I'm forced to conclude the OP doesn't understand basic thermodynamics. The air being ejected from his GPU is around about 70C and because of this he has concluded that the reported temperatures of the GPU are inaccurate and must 'be closer to 90-95C'. What the OP fails to grasp is that energy cannot be created or destroyed. The heat from his card's GPU must go somewhere and because this heat has elevated the temperature of his gaming room he has erroneously concluded the temperature monitoring on his card is mis-reporting.
The heat HAS to go into the room unless you vent it with air conditioning which will somewhat counter the heating effect by ejecting hot air out the window and cooling the air within.

This can be difficult to comprehend unless you keep remembering the extra heat in the room is the air in the room being warmed by being used to cool the GPU.
 
guy cant figure out the difference between his 4090 dumping 450w of heat into his room and his 5090 dumping 650w into his room from a bigger cooler keeping card running at same temp, more money than brains
 
If the temperature sensors on the card are lying, how can we trust your own assessment of more than 90 degrees?

It's a conspiracy.
 
If the temperature sensors on the card are lying, how can we trust your own assessment of more than 90 degrees?

It's a conspiracy.
my 4090 ran at the same reported temperature yet the 5090 gives off much more heat. The heat out the top of the case is like a hair dryer. The 4090 was nothing like this at all. but we will see when i test the real temps rather than the reported using a thermometer
 
guy cant figure out the difference between his 4090 dumping 450w of heat into his room and his 5090 dumping 650w into his room from a bigger cooler keeping card running at same temp, more money than brains
my cards not running at 650w,,,guy. electricity has gone up too much to tolerate that here
 
so no matter what people say, all of which tell you the sensors are not wrong, you still believe they are and will use a heat gun that will only prove our point more. i wish you the best of luck when you find out you're wrong :)
nobody said the sensors are wrong except me. I just stated i dont believe the reported temps via the software given the heat thats produced.
 
I'm forced to conclude the OP doesn't understand basic thermodynamics. The air being ejected from his GPU is around about 70C and because of this he has concluded that the reported temperatures of the GPU are inaccurate and must 'be closer to 90-95C'. What the OP fails to grasp is that energy cannot be created or destroyed. The heat from his card's GPU must go somewhere and because this heat has elevated the temperature of his gaming room he has erroneously concluded the temperature monitoring on his card is mis-reporting.
The heat HAS to go into the room unless you vent it with air conditioning which will somewhat counter the heating effect by ejecting hot air out the window and cooling the air within.

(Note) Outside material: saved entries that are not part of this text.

Crystal record: LiScSe2 (P-6m2)

This crystal was modelled from LiAlS2 (P3m1; itself made from ZnTe by substitution) by replacing Al by Sc, then replacing S by Se.

GPAW relaxed the cell in PBEsol, with GPAW's PBE PAW data sets, plane waves to 450 eV, Gaussian smearing of 0.02 eV. That geometry also served for the hybrid HSE06 (VASP) and TPSS (VASP). A copy was also relaxed with the machine-learned potential PET-MAD-S 1.6.

Computing times, on virtual CPUs of a shared server
Method | k-points | One run
PBEsol (GPAW) | 8×8×6 | 55 s on 2 CPUs
TPSS (VASP) | 8×8×6 | not given
HSE06 (VASP) | 4×4×3 | not given
PET-MAD-S 1.6 | n/a | under 1 s on 1 CPU
One run is the wall time to compute the 4-atom cell from scratch, at fixed geometry with those k-points, plus any analysis of its bands, orbitals and charges, which differs between methods.

In PBEsol, the conduction edge lies off the points of symmetry and was only roughly located, which at times puts the electron mass 10% or more off.

The crystal is hexagonal (P-6m2). Its primitive cell in JSON:
{"lattice_angstrom": [[4.559, 0.0, 0.0], [-2.2795, 3.9482, 0.0], [0.0, 0.0, 5.2435]], "species": ["Li", "Sc", "Se", "Se"], "fractional": [[0.6667, 0.3333, 0.4375], [0.3333, 0.6667, 0.9375], [0.3333, 0.6667, 0.4375], [0.6667, 0.3333, 0.9375]]}

Li has 5 Se at 2.62 to 2.63 Å; Sc has 5 Se at 2.62 to 2.63 Å.

Property | Method and value
Band gap (eV) | PBEsol gives 0.63, HSE06 gives 1.53, TPSS gives 0.80
Formation energy (eV/atom) | PBEsol gives −1.413, PET-MAD-S 1.6 gives −1.648
Volume per atom (Å³) | PBEsol gives 23.60, PET-MAD-S 1.6 gives 24.17
Bulk modulus (GPa) | PET-MAD-S 1.6 gives 50
Harmonic-mean electron mass (m_e) | PBEsol gives 1.130
Harmonic-mean hole mass (m_e) | PBEsol gives 0.58

In PBEsol the gap is nearly direct; the valence edge is mainly Se p; the conduction edge is mainly Sc d.

At 0 K, PET-MAD-S 1.6 finds no imaginary vibration in a supercell of 32 atoms.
Computed properties of Nb4CN3 (Pmm2)

Nb4CN3 was derived from W4CN3 (Pmm2; itself made from WN by substitution) by replacing W by Nb.

The geometry is from PBE (VASP, 520 eV cutoff) under symmetry constraints. Values from the machine-learned potential SevenNet-l3i5 follow a separate relaxation.

Computing times, on virtual CPUs of a shared server
Method | k-points | One run
PBE (VASP) | 12×6×7 | 4.3 min on 1 CPU
r2SCAN+rVV10 (VASP) | 12×6×7 | 2.3 min on 6 CPUs
SevenNet-l3i5 | n/a | under 1 s on 1 CPU
One run is the wall time to compute the 8-atom cell from scratch, at fixed geometry with those k-points, plus any analysis of its bands, orbitals and charges, which differs between methods.

The density of states is a broadened average over interpolated bands, and can be 20% or more from the value at the Fermi level itself. The formation energy's elemental references include diamond-cubic C.

Property | Method and value
Formation energy (eV/atom) | PBE gives −0.965, SevenNet-l3i5 gives −0.847
Volume per atom (Å³) | PBE gives 11.06, SevenNet-l3i5 gives 11.26
Bulk modulus (GPa) | SevenNet-l3i5 gives 321
Density of states at E_F (states/eV per atom) | PBE gives 0.39

It has no band gap in PBE, and the states at the Fermi level are mainly Nb d.

At 0 K, SevenNet-l3i5 finds no imaginary vibration in a supercell of 32 atoms.

The crystal is orthorhombic (Pmm2). Its primitive cell in extended XYZ format, in Å:
8
Lattice="2.9863 0 0 0 5.739 0 0 0 5.1625" pbc="T T T"
C 1.493 0 4.305
N 0 0 1.72
N 0 2.87 1.74
N 1.493 2.87 4.283
Nb 0 4.312 5.159
Nb 0 1.427 5.159
Nb 1.493 4.308 2.584
Nb 1.493 1.431 2.584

Crystal record: Mg2Cd2CoCu3 (P4mm)

Mg2Cd2CoCu3 was derived from Mg4IrCu3 (P4/mmm) by replacing Ir by Co, then making a 1 + 1 superlattice of Mg and Cd (001) planes.

Method
Structure relaxed by PBEsol in the program VASP. Also run on that structure: the hybrid HSE06 (our DFT code).

Computing times, on virtual CPUs of a shared AMD EPYC server
Method | k-points | One run
PBEsol (VASP) | 8×8×6 | not given
r2SCAN (our DFT code) | 8×8×6 | 98 s on 1 CPU
HSE06 (our DFT code) | 8×8×6 | 61 s on 16 CPUs
HSEsol (our DFT code) | 8×8×6 | 76 s on 16 CPUs
PBEsol+DMFT (w2dynamics) | 8×8×6 | not given
One run is the wall time to compute the 8-atom cell from scratch, at fixed geometry with those k-points, plus any analysis of its bands, orbitals and charges, which differs between methods. DMFT's k-points and times are for primitive cells, which can have fewer atoms, and one run covers its bands and all the iterations of its loop.

The anisotropy is the energy with the spins across an axis, as a mean over such directions, less that with them along it. Here that axis is the crystal's main axis of symmetry. It is the spin-orbit part alone, with no dipolar or shape energy, for a perfectly ordered crystal at 0 K, from the magnetic force theorem on a finer k-mesh than the one listed (in the first method, 15×15×11). In tests on 17 metals, PBEsol gave the measured sign for 16, but came within a factor of two for only 10. HSE06 tends to make a metal's bands too wide and its moments too large, so a GGA is often nearer to measurement. Bulk Mg2Cd2CoCu3 (1 + 1 superlattice) was computed with parallel spins. At its relaxed geometry under PBEsol, the lower of two antiparallel starts ends within 15 meV per magnetic atom, so the true order is left open.

Structure
Tetragonal, P4mm (No. 99), with a = 4.435 Å, c = 6.056 Å
Cd 2c (0, 1/2, 0.247)
Mg 2c (0, 1/2, 0.754)
Cu 1a (0, 0, 0.506), 1b (1/2, 1/2, 0.992), 1b (1/2, 1/2, 0.505)
Co 1a (0, 0, 0.996)

Stability
At 0 K, PBEsol in our DFT code finds no imaginary vibration at the zone centre. In PBEsol it is unstable against its elements.

Properties
Formation energy (eV/atom): PBEsol gives 0.067
Spin moment per atom (μB): PBEsol gives 0.12, HSE06 gives 0.21
Volume per atom (Å³): PBEsol gives 14.89
Magnetocrystalline anisotropy (positive for an easy axis), in meV/atom: PBEsol gives 0.013

It has no band gap in PBEsol. It has none in HSE06 or HSEsol either. r2SCAN-L in the program VASP has no result, as it failed a test of convergence. Dynamical mean-field theory (PBEsol+DMFT in w2dynamics; U = 7.3 eV and J = 0.88 eV on Co d) describes the paramagnet at 600 K. Such results depend on U and J. The paramagnet is a Fermi liquid. It has a mass enhancement of 1.9 and unscreened d moments of up to 0.7 μB.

This can be difficult to comprehend unless you keep remembering the extra heat in the room is the air in the room being warmed by being used to cool the GPU.
i really dont need a lecture on Clausius or Thompson. It nothing to with the way hot moves to cold and Thermal dynamics doesnt count if your mechanically moving the air does it. What a bore.
 
It does not matter how you cool your card, if it uses up to 600watts that will all be dumped into your room as heat by the cooling system and make you sweat.

What you really need is air conditioning in your room to dump the heat outside.
no no no.........grief. The heat isnt the issue, the card isnt the issue. Everything runs fine. I am stating the 5090 runs much hotter than the 4090 yet the temperatures in the software are the same. Therefore i do not believe the temps sensors are telling the truth.